In the listing, find every line that has the string "middle" and copy it.

%%

Relaxed structures: Ga16P2GeAs11Sb2

A second Ge atom was put on As sites at different distances from the first, in Ge-doped Ga8PAs6Sb. All runs used one cell of 32 atoms, in which the atoms and the lattice relaxed.

Ga16P2GeAs11Sb2 (P1), relaxed in r2SCAN:
32
Lattice="-0.6328 -3.9965 6.9865 0.6325 -3.9963 -6.9864 13.264 1.9985 -0.0299" pbc="T T T"
Ga 7.22 -1.999 -5.269
Sb 1.3 -3.998 -4.594
Ga 3.919 -3.989 -4.347
As 11.031 -3.992 -3.741
Ga 13.43 -4.005 -3.431
Ga 13.439 0.009 -3.425
Ge 7.675 -1.998 -2.883
Ga 10.061 -1.996 -2.64
As 4.368 -4.009 -1.931
Ga 6.835 -3.95 -1.687
Ga 6.838 -0.046 -1.687
As 0.89 -5.996 -1.094
As 0.913 -1.996 -1.089
Ga 3.365 -5.995 -0.884
Ga 3.401 -1.997 -0.89
As 10.725 -5.996 -0.265
As 10.747 -1.996 -0.268
Ga 13.178 -1.995 -0.111
P 7.431 -4.006 0.63
P 7.43 0.01 0.63
Ga 9.802 -3.988 0.837
Ga 9.798 -0.008 0.836
As 4.123 -5.996 1.466
As 4.127 -1.997 1.484
Ga 6.589 -1.998 1.674
Sb 0.689 -3.996 2.39
Ga 3.3 -4.003 2.64
As 10.405 -4 3.247
As 7.034 -1.998 4.134
Ga 9.463 -1.998 4.339
As 3.74 -3.984 5.057
Ga 12.534 -2 6.871

Ga16P2GeAs11Sb2 (P1), relaxed in PBEsol:
32
Lattice="-0.629 -3.9916 6.9661 0.6288 -3.9913 -6.966 13.2342 1.996 -0.0254" pbc="T T T"
Ga 7.205 -1.996 -5.256
Sb 1.302 -3.992 -4.579
Ga 3.915 -3.984 -4.333
As 11.001 -3.986 -3.726
Ga 13.399 -4.001 -3.424
Ga 13.408 0.01 -3.418
Ge 7.647 -1.995 -2.872
Ga 10.033 -1.994 -2.629
As 4.361 -4.006 -1.921
Ga 6.823 -3.945 -1.678
Ga 6.826 -0.046 -1.677
As 0.885 -5.988 -1.089
As 0.912 -1.994 -1.085
Ga 3.351 -5.988 -0.882
Ga 3.392 -1.995 -0.889
As 10.697 -5.989 -0.259
As 10.72 -1.994 -0.262
Ga 13.147 -1.991 -0.106
P 7.414 -4.002 0.633
P 7.413 0.011 0.633
Ga 9.778 -3.982 0.84
Ga 9.774 -0.009 0.838
As 4.119 -5.99 1.458
As 4.12 -1.994 1.478
Ga 6.578 -1.995 1.67
Sb 0.699 -3.991 2.386
Ga 3.304 -3.999 2.635
As 10.379 -3.996 3.243
As 7.01 -1.996 4.126
Ga 9.438 -1.996 4.328
As 3.737 -3.978 5.047
Ga 12.505 -1.999 6.854

Ga8PGeAs5Sb (P1), close pair, relaxed in r2SCAN:
32
Lattice="-0.6435 -4.0031 6.9558 0.6361 -4.0151 -6.9634 13.2875 2.0167 -0.0396" pbc="T T T"
Sb 1.308 -4.03 -4.565
Ga 3.924 -3.979 -4.336
As 11.027 -3.997 -3.745
Ga 13.423 -4.012 -3.433
Ga 13.469 0.019 -3.436
Ge 7.68 -2 -2.877
Ga 10.08 -1.98 -2.666
As 4.359 -4.037 -1.908
Ga 6.824 -3.965 -1.709
Ga 6.837 -0.037 -1.7
As 0.9 -6.023 -1.092
As 0.925 -2.003 -1.086
Ga 3.418 -2.005 -0.874
Ga 3.373 -6.023 -0.84
As 10.742 -6.003 -0.28
As 10.778 -1.988 -0.292
Ga 13.212 -1.992 -0.134
P 7.458 -4.001 0.616
P 7.456 0.011 0.618
Ga 9.823 -3.98 0.803
Ga 9.818 -0.003 0.806
Ge 4.152 -6.012 1.489
As 4.117 -1.998 1.502
Ga 6.572 -6.004 1.641
Ga 6.584 -1.995 1.653
Sb 0.695 -3.993 2.388
Ga 3.308 -4.037 2.628
As 10.418 -3.987 3.214
As 7.029 -1.996 4.112
Ga 9.46 -1.991 4.307
As 3.728 -3.984 5.049
Ga 12.55 -1.994 6.829

Ga8PGeAs5Sb (P1), close pair, relaxed in PBEsol:
32
Lattice="-0.643 -3.9941 6.9427 0.6354 -4.005 -6.9497 13.2592 2.0122 -0.041" pbc="T T T"
Sb 1.313 -4.023 -4.554
Ga 3.924 -3.967 -4.323
As 10.996 -3.984 -3.74
Ga 13.39 -4.004 -3.429
Ga 13.442 0.02 -3.433
Ge 7.654 -1.995 -2.881
Ga 10.053 -1.972 -2.661
As 4.351 -4.031 -1.9
Ga 6.812 -3.953 -1.703
Ga 6.825 -0.038 -1.694
As 0.896 -6.01 -1.089
As 0.925 -1.998 -1.083
Ga 3.41 -2.001 -0.873
Ga 3.359 -6.01 -0.836
As 10.715 -5.988 -0.281
As 10.755 -1.982 -0.295
Ga 13.185 -1.987 -0.132
P 7.441 -3.991 0.613
P 7.438 0.012 0.615
Ga 9.801 -3.967 0.8
Ga 9.795 -0.003 0.802
Ge 4.148 -6 1.48
As 4.107 -1.993 1.498
Ga 6.566 -5.989 1.633
Ga 6.571 -1.99 1.646
Sb 0.704 -3.982 2.386
Ga 3.311 -4.03 2.627
As 10.393 -3.976 3.205
As 7.005 -1.991 4.103
Ga 9.435 -1.985 4.296
As 3.722 -3.973 5.044
Ga 12.519 -1.991 6.818

Ga8PGeAs5Sb (P1), middle pair, relaxed in r2SCAN:
32
Lattice="-0.6268 -3.9927 6.974 0.6325 -3.995 -6.9748 13.3104 1.9875 -0.0197" pbc="T T T"
Sb 1.323 -3.98 -4.582
Ga 3.941 -4.026 -4.343
As 11.076 -3.996 -3.728
Ga 13.48 -4.014 -3.424
Ga 13.441 -0.006 -3.413
Ge 7.699 -2.002 -2.869
Ga 10.09 -2.01 -2.629
As 4.376 -3.993 -1.92
Ga 6.838 -3.969 -1.675
Ga 6.843 -0.036 -1.672
As 0.915 -5.99 -1.096
As 0.924 -1.997 -1.104
Ga 3.401 -5.994 -0.878
Ga 3.406 -2.001 -0.834
As 10.795 -5.997 -0.256
As 10.793 -2.002 -0.259
Ga 13.228 -2.004 -0.108
P 7.476 -4.008 0.635
P 7.477 0.004 0.638
Ga 9.838 -4 0.829
Ga 9.839 -0.006 0.835
As 4.137 -5.997 1.483
Ge 4.156 -1.998 1.487
Ga 6.604 -5.998 1.701
Ga 6.574 -2.002 1.659
Sb 0.712 -4.008 2.39
Ga 3.326 -3.976 2.634
As 10.422 -4.001 3.245
As 7.076 -1.998 4.127
Ga 9.499 -1.997 4.347
As 3.753 -3.998 5.058
Ga 12.601 -2.008 6.862

Ga8PGeAs5Sb (P1), middle pair, relaxed in PBEsol:
32
Lattice="-0.6193 -3.9888 6.9551 0.6264 -3.9909 -6.9557 13.267 1.9832 -0.0107" pbc="T T T"
Sb 1.324 -3.973 -4.568
Ga 3.935 -4.023 -4.324
As 11.034 -3.99 -3.712
Ga 13.438 -4.013 -3.413
Ga 13.393 -0.006 -3.399
Ge 7.655 -2.002 -2.856
Ga 10.051 -2.008 -2.617
As 4.364 -3.991 -1.907
Ga 6.824 -3.966 -1.666
Ga 6.829 -0.036 -1.663
As 0.911 -5.983 -1.093
As 0.923 -1.995 -1.101
Ga 3.387 -5.99 -0.875
Ga 3.394 -2.002 -0.831
As 10.753 -2 -0.253
As 10.757 -5.992 -0.249
Ga 13.185 -2.003 -0.096
P 7.448 -4.007 0.639
P 7.45 0.003 0.643
Ga 9.806 -3.996 0.832
Ga 9.806 -0.007 0.84
As 4.125 -5.994 1.481
Ge 4.143 -1.998 1.484
Ga 6.589 -5.994 1.698
Ga 6.562 -2.002 1.66
Sb 0.723 -4.006 2.385
Ga 3.33 -3.975 2.635
As 10.383 -3.997 3.242
As 7.044 -1.997 4.123
Ga 9.467 -1.994 4.339
As 3.749 -3.997 5.053
Ga 12.566 -2.01 6.854

Ga8PGeAs5Sb (P1), far pair, relaxed in r2SCAN:
32
Lattice="-0.6112 -4.0079 6.9255 0.6127 -4.006 -6.9242 13.3376 2.0009 0.0159" pbc="T T T"
Ga 7.235 -2.007 -5.198
Sb 1.298 -3.994 -4.558
Ga 3.931 -4.003 -4.295
As 11.095 -4.003 -3.665
Ga 13.499 -4.019 -3.368
Ga 13.44 0.007 -3.322
Ge 7.707 -2.007 -2.825
Ga 10.093 -2.013 -2.584
As 4.404 -4.018 -1.891
Ga 6.865 -3.968 -1.659
Ga 6.881 -0.039 -1.656
As 0.906 -6.013 -1.073
Ge 0.978 -2.003 -1.038
Ga 3.397 -6.014 -0.871
Ga 3.416 -2.002 -0.865
As 10.781 -6.004 -0.214
As 10.799 -2.013 -0.219
Ga 13.225 -2 -0.114
P 7.458 -4.017 0.652
P 7.48 0.008 0.655
Ga 9.819 -4.001 0.853
Ga 9.849 -0.009 0.864
As 4.157 -6.015 1.471
As 4.178 -2.002 1.493
Ga 6.634 -2 1.693
Sb 0.71 -4.022 2.367
Ga 3.338 -4.013 2.633
As 10.453 -4.014 3.251
As 7.106 -2.002 4.131
Ga 9.529 -1.997 4.336
As 3.806 -3.998 5.038
Ga 12.602 -2.016 6.804

Ga8PGeAs5Sb (P1), far pair, relaxed in PBEsol:
32
Lattice="-0.6093 -3.9986 6.91 0.6109 -3.9965 -6.9087 13.3149 1.9961 0.0174" pbc="T T T"
Ga 7.224 -2.002 -5.192
Sb 1.301 -3.979 -4.551
Ga 3.927 -3.993 -4.284
As 11.076 -3.991 -3.655
Ga 13.48 -4.01 -3.362
Ga 13.415 0.008 -3.307
Ge 7.684 -2.003 -2.82
Ga 10.07 -2.009 -2.576
As 4.399 -4.012 -1.883
Ga 6.856 -3.96 -1.652
Ga 6.874 -0.037 -1.649
As 0.903 -5.999 -1.068
Ge 0.983 -1.998 -1.032
Ga 3.382 -6 -0.871
Ga 3.415 -1.997 -0.866
As 10.758 -5.99 -0.21
As 10.777 -2.008 -0.217
Ga 13.199 -1.992 -0.112
P 7.443 -4.008 0.653
P 7.467 0.009 0.655
Ga 9.798 -3.99 0.853
Ga 9.829 -0.01 0.865
As 4.154 -6.002 1.463
As 4.173 -1.997 1.487
Ga 6.625 -1.995 1.689
Sb 0.718 -4.018 2.359
Ga 3.339 -4.005 2.629
As 10.432 -4.006 3.245
As 7.09 -1.996 4.123
Ga 9.511 -1.992 4.326
As 3.805 -3.987 5.031
Ga 12.577 -2.014 6.79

%%

Result =>
Ga8PGeAs5Sb (P1), middle pair, relaxed in r2SCAN:
Ga8PGeAs5Sb (P1), middle pair, relaxed in PBEsol:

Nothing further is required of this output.